Exercise instructions:
Decide whether each statement below agrees with the token spacing text. For each, answer yes or no and quote the words of the text that settle it.
(a) When no rule applies, a single space is emitted between two tokens.
(b) The value of a literal, such as 42 or "hello", affects the spacing chosen.
(c) The rules map finds a spacing action by a hash lookup.

Document passage:

************

Layer 1: Token Spacing

The spacing layer provides O(1) declarative rules for spacing between adjacent tokens. It abstracts concrete tokens into categories and maps token pairs to spacing actions.

Architecture

TokenKind → TokenCategory → RulesMap → SpaceAction
                 │              │
                 │              └── O(1) hash lookup
                 └── Ignores literal values

Key Types

SpaceAction

What spacing to emit between two tokens:

pub enum SpaceAction {
    /// No space: `foo()`, `list[0]`
    None,

    /// Single space: `a + b`, `x: int`
    Space,

    /// Line break (rarely used in token spacing)
    Newline,

    /// Preserve source spacing
    Preserve,
}

The default is None — explicit rules add spaces. This ensures tight formatting unless rules specify otherwise.

TokenCategory

Abstract token types for matching. The key insight is that literal values don’t affect spacing — only token types matter:

pub enum TokenCategory {
    // Literals (ignore values)
    Int,       // 42, 1_000
    Float,     // 3.14, 2.5e-8
    String,    // "hello"
    Char,      // 'a'
    Duration,  // 100ms, 5s
    Size,      // 4kb, 10mb

    // Keywords
    If, Then, Else, For, In, Let, ...

    // Delimiters
    LParen, RParen, LBrace, RBrace, LBracket, RBracket,

    // Operators
    Plus, Minus, Star, Slash, ...

    // ... (see category.rs for full list)

************

Supplied information:

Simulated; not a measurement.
{"formula": "K2NaPuF6", "space_group": "P2_1/c", "property": "effective masses", "method": {"name": "r²SCAN without spin–orbit coupling or phonons, as the bare bands' conductivity masses, averaged over each edge's carriers at 300 K", "program": "The DFT code and BoltzTraP2 26.3.1"}, "notes": ["A carrier's mass is the harmonic mean over directions.", "The distance to the next band is the least at one k-point, among the states within 0.1 eV of the edge.", "A density-of-states mass is that of one band with both spins which would hold as many carriers.", "The moments are held in their order, which a real crystal may have lost at 300 K. Another order, even of nearly the same energy, can halve or double a heavy mass.", "Values are capped at 50 mₑ. A heavier mass is only rough, and the interpolation's noise can make it far too light.", "In reality an actinide's 5f bands are much changed by spin–orbit coupling and by correlation, which are left out, so the figures for any edge that is made of them are only a rough guide.", "Coordinates of k are in the reciprocal axes of the conventional cell.", "The remaining notes are on the crystal's structure and ground state.", "A partly filled 5f shell has several states in r²SCAN, and a calculation can end in one that is up to 0.1 eV per atom above the lowest, with another gap and another ranking of the magnetic orders.", "r²SCAN puts the filled 5f levels of plutonium too high and the empty ones too low, so the real gap may be much wider than r²SCAN's, as it was by 1.5 to 2 eV in our tests of three dioxides.", "With spin–orbit coupling a gap in r²SCAN is usually too narrow, so it needn't be nearer the real one than the gap without.", "r²SCAN can choose the wrong magnetic order, or give one to a crystal that really has none."], "caution": "Some of these results are doubtful; see the notes after them.", "structure": {"cell": {"a": 6.15, "b": 6.349, "c": 10.672, "beta": 124.16}, "sites": [["K", "4e", 0.2312, 0.0499, 0.7496], ["Na", "2a", 0, 0, 0], ["Pu", "2d", 0.5, 0, 0.5], ["F", "4e", 0.1549, 0.2067, 0.4449], ["F", "4e", 0.2422, 0.7127, 0.4464], ["F", "4e", 0.3487, 0.043, 0.2486]], "relaxed_in": "r²SCAN", "starting_structure": "a calculated one from the Alexandria database"}, "values": {"electron_mass_mₑ": "over 50", "electron_masses_by_direction_mₑ": {"along b": "over 50", "at 14° from [10−1]": "over 50", "at 21° from [101]": "over 50"}, "electron_density_of_states_mass_mₑ": 32, "effective_density_of_conduction_states_at_300_K_per_cm3": 4.5e+21, "conduction_bottom_at": "near k = (0.2, 0, −0.02)", "distance_to_the_next_conduction_band_of_its_spin_eV": 0.0, "distance_to_the_conduction_bottom_of_the_other_spin_eV": 0.91, "hole_mass_mₑ": "over 50", "hole_masses_by_direction_mₑ": {"along c": "over 50", "along b": "over 50", "normal to the bc plane": "over 50"}, "hole_density_of_states_mass_mₑ": 31, "effective_density_of_valence_states_at_300_K_per_cm3": 4.4e+21, "valence_top_at": "Γ", "distance_to_the_next_valence_band_of_its_spin_eV": 0.0, "distance_to_the_valence_top_of_the_other_spin_eV": "over 3"}, "ground_state": {"method": "r²SCAN", "program": "dft", "energy_above_hull_meV_per_atom": 48, "magnetic_order": "ferromagnetic", "kind_of_order_is_decided_in_this_method": false}, "notes_on_the_results": {"notes": ["The conduction band comes within 0.02 eV of its bottom at Γ too.", "Electrons, whose edge lies at a point near k = (0.2, 0, −0.02): 280 mₑ along b, 660 at 14° from [10−1] and 2200 at 21° from [101], with a harmonic mean of 540. Their band comes within 0.02 eV of that edge at Γ, where the gap counts as direct. Their density-of-states mass, that of one band with both spins which would hold as many carriers as all their valleys do, is 31.9 mₑ. At the edge's own wavevector, the next band of its spin lies 0.01 eV higher. Among the states within 0.1 eV of the edge, that vertical distance falls to zero. The other spin's edge lies about 0.91 eV higher.", "Holes, whose edge lies at Γ: 1400 mₑ along c, 2800 along b and 5900 normal to the bc plane, with a harmonic mean of 2400. Their density-of-states mass, that of one band with both spins which would hold as many carriers as all their valleys do, is 31.4 mₑ. At the edge's own wavevector, the next band of its spin lies 0.01 eV lower. Among the states within 0.1 eV of the edge, that vertical distance falls to zero. The other spin's edge lies about 4.99 eV lower.", "The gap of these bands, 1.42 eV, is well under HSE06's, 3.93, so their edges may be other states than the real ones, or have other shapes.", "The interpolation failed our checks on a uniform k-mesh of 150 points, so these masses are from one of 420, with any finer points near the band edges.", "The remaining notes are on the crystal's structure and ground state.", "The ground state's moments on plutonium are the spins alone, without the orbital moments that spin–orbit coupling brings. The real moments on plutonium, and their order, may be quite different, or they may vanish.", "The magnetic order is undecided, since the lowest states are too close to rank with confidence."], "on_the_method": {"known_error": "We have no test on magnets or on bands as narrow as its electrons' and holes', whose masses depend strongly on the functional, and whose real carriers often hop as small polarons."}}, "run_times": {"this_property": ["r²SCAN single point with band energies, 10 runs (20 atoms, 120 k-points, spin-polarised): from 66 s (bands at 1 k-point) to 3.1 min (bands at 320 k-points) on 16 vCPUs (Intel Xeon), summing to 20 min.", "BoltzTraP2, band interpolation and Boltzmann transport, 2 runs (20 atoms, 12 bands): 5 s (124 irreducible k-points) and 7 s (48 irreducible k-points) on 4 vCPUs (Intel Xeon).", "Together these used 5.4 vCPU-hours."]}}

************

Solution to this exercise:
(a) No: "The default is None — explicit rules add spaces."
(b) No: "literal values don’t affect spacing — only token types matter"
(c) Yes: "O(1) hash lookup"